So, I’ve finished Dragon Keeper.
Yes, again.
The finish line this time was to go through the preliminary galleys looking for errors. Galleys are a print out of the manuscript that mimics the pages of a book. The title page is there, the chapter headings, the page numbers, all as it will be when it appear between covers. It is the last, final, ultimate opportunity to author and editor to find any mistakes. So, I don’t skim. I read painstakingly with a bookmark, line by line, word by word, character by character. And I find mistakes of my own making.
Such as a paragraph whereI changed a character’s name.
And one where the character’s gender briefly changes.
And little things such as changing ‘a’ to ‘an’. Checking to make sure that ’stridden’ is really a word. Yup. It is. Not sure about yup, but stridden is definitely a word.
So I sat for three days, post-its in hand, and read the whole book yet again. Every time I found an error, I noted it on a post-it and stuck it to the page so that it protruded from the manuscript. In ‘olden days’ I would have made corrections neatly in the margin and sent it back, air express, to the editor. These days I sit down and compose an email that logs every change thus:
Page15, line 27 Change dragon to dragons
I had four pages of double spaced entries like that. And even as I send them off, I know that, as always, there will be little errors that escape both me and the copy editor. It just happens. The eye sees what it expects to see on the page, and I’ve seen this book so many times now that I’ve all but memorized parts of it.
A note to those who care about these things. I think I used the phrase ‘hare-brained’ too many times. Let me know what you think when you read it.
At midnight last night, I launched my email corrections,and thought to myself, yet again, "Well, that’s done, then."
But writing is never done. The process of finishing this book is always overlapped with starting the next one and tidying up threads from the previous one. There is always writing work to be done.
Today, bright and early, I sent the same list of corrections to the Dutch editor, so that he and both translators can catch any errors I’ve passed on to them.
Tonight, I submerge again in volume two of Chronicles, titled Dragon Haven.
Tomorrow, at 10, I will journey back in time to an earlier book, as I confer wtih Recorded Book about the correct pronunciations of names and other peculiar words in Renegade’s Magic for the audio book.
Taped to the wall is a note from Gardner, reminding me that although the deadline for that story is October he really hopes all the writers will deliver months earlier than that.
Another reminder tells me that I’ll be off to Conestogacon very soon indeed. Shouldn’t I think about getting my hair cut, and finding a clean pair of jeans to pack?
And littering the tidy schedule of a writer, thick as fallen leaves in a forest around the trees, are the bits of my real life. Easter. Spring Break. Send that daughter off to Nationals in Atlanta with her FIRST team. Find a First Communion dress and a gift for that grand-daughter. Weed the strawberry bed. Do four loads of laundry. Cut the dead raspberry canes out of the bed and tie up this year’s ones. Visit my son’s house and climb up in his big old plum tree to show him which branches I’d cut if I were pruning it. Then cut those branches. Make an appointment with the tax accountant to finally settle that hash. Balance the check book against the bank statement. Play Legos with my grandson.
Somehow it all fits together. And I wouldn’t trade it for any other life.

**INSTRUCTIONS FOR THE TASK:** According to the text about checking the galleys of Dragon Keeper, what is the title of volume two of Chronicles?

**PROVIDED INFORMATION:**

Relaxed structures from a DFT study of N at the Σ9 (114)[1-10] symmetric tilt grain boundary in fcc Cu

They can include metastable forms and reference structures, such as a clean host or a free molecule. Learned potentials proposed many of the starting structures, and made any amorphous part.

A slab (Cu216N), relaxed in r2SCAN with the first 32 atoms held:
217
Lattice="10.1135 0 0 5.0567 10.727 0 0 0 35.8" pbc="T T F"
Cu 0.633 1.252 16.306
Cu 3.161 1.252 16.306
Cu 5.69 1.252 16.306
Cu 8.218 1.252 16.306
Cu 4.426 5.955 16.878
Cu 6.954 5.955 16.878
Cu 9.482 5.955 16.878
Cu 12.01 5.955 16.878
Cu 6.954 10.02 17.302
Cu 9.482 10.02 17.302
Cu 12.01 10.02 17.302
Cu 14.539 10.02 17.302
Cu 1.897 2.639 17.849
Cu 4.426 2.639 17.849
Cu 6.954 2.639 17.849
Cu 9.482 2.639 17.849
Cu 5.69 8.003 17.95
Cu 8.218 8.003 17.95
Cu 10.746 8.003 17.95
Cu 13.274 8.003 17.95
Cu 3.161 4.656 18.496
Cu 5.69 4.656 18.496
Cu 8.218 4.656 18.496
Cu 10.746 4.656 18.496
Cu 0.633 0.592 18.92
Cu 3.161 0.592 18.92
Cu 5.69 0.592 18.92
Cu 8.218 0.592 18.92
Cu 4.426 6.616 19.492
Cu 6.954 6.616 19.492
Cu 9.482 6.616 19.492
Cu 12.01 6.616 19.492
Cu 5.68 8.278 6.502
Cu 8.209 8.278 6.502
Cu 10.738 8.279 6.502
Cu 13.266 8.278 6.501
Cu 4.417 6.106 6.951
Cu 6.945 6.106 6.951
Cu 9.473 6.106 6.951
Cu 12.002 6.106 6.951
Cu 6.945 10.295 7.477
Cu 9.473 10.295 7.477
Cu 12.001 10.295 7.477
Cu 14.529 10.295 7.477
Cu 3.152 4.061 7.906
Cu 5.68 4.061 7.906
Cu 8.208 4.061 7.905
Cu 10.737 4.061 7.905
Cu 4.416 8.01 8.541
Cu 6.945 8.01 8.541
Cu 9.473 8.01 8.541
Cu 12.001 8.01 8.541
Cu 3.152 1.516 8.581
Cu 5.68 1.516 8.581
Cu 8.208 1.516 8.581
Cu 10.736 1.516 8.581
Cu 4.415 5.664 9.338
Cu 6.944 5.664 9.338
Cu 9.472 5.664 9.338
Cu 12 5.664 9.338
Cu 5.682 9.897 9.59
Cu 8.21 9.897 9.59
Cu 10.739 9.897 9.591
Cu 13.267 9.897 9.591
Cu 1.888 3.264 9.947
Cu 4.416 3.265 9.947
Cu 6.945 3.265 9.947
Cu 9.473 3.264 9.947
Cu 5.681 7.438 10.585
Cu 8.21 7.438 10.585
Cu 10.738 7.438 10.586
Cu 13.266 7.437 10.585
Cu 1.892 0.964 10.775
Cu 4.421 0.964 10.776
Cu 6.949 0.964 10.776
Cu 9.477 0.964 10.776
Cu 3.154 5.005 11.399
Cu 5.682 5.005 11.399
Cu 8.211 5.005 11.399
Cu 10.739 5.005 11.399
Cu 4.421 9.294 11.661
Cu 6.95 9.294 11.661
Cu 9.478 9.294 11.662
Cu 12.007 9.294 11.662
Cu 3.159 2.7 12.144
Cu 5.688 2.7 12.143
Cu 8.216 2.7 12.144
Cu 10.744 2.7 12.145
Cu 4.422 6.78 12.631
Cu 6.951 6.78 12.631
Cu 9.479 6.779 12.632
Cu 12.007 6.78 12.632
Cu 0.632 0.368 12.876
Cu 3.161 0.369 12.876
Cu 5.689 0.368 12.877
Cu 8.218 0.368 12.876
Cu 4.425 4.417 13.567
Cu 6.953 4.416 13.567
Cu 9.481 4.417 13.568
Cu 12.01 4.417 13.567
Cu 5.689 8.623 13.688
Cu 8.217 8.623 13.689
Cu 10.746 8.623 13.689
Cu 13.275 8.623 13.689
Cu 1.898 2.12 14.315
Cu 4.427 2.12 14.313
Cu 6.955 2.12 14.313
Cu 9.484 2.12 14.315
Cu 3.162 6.211 14.731
Cu 5.69 6.212 14.73
Cu 8.217 6.211 14.731
Cu 10.746 6.211 14.732
Cu 6.955 10.402 14.883
Cu 9.483 10.402 14.883
Cu 12.012 10.402 14.883
Cu 14.54 10.402 14.882
Cu 4.426 8.119 15.766
Cu 6.954 8.118 15.766
Cu 9.482 8.118 15.766
Cu 12.01 8.118 15.766
Cu 3.16 3.863 15.87
Cu 5.688 3.863 15.87
Cu 8.216 3.863 15.87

**TASK OUTPUT:** Dragon Haven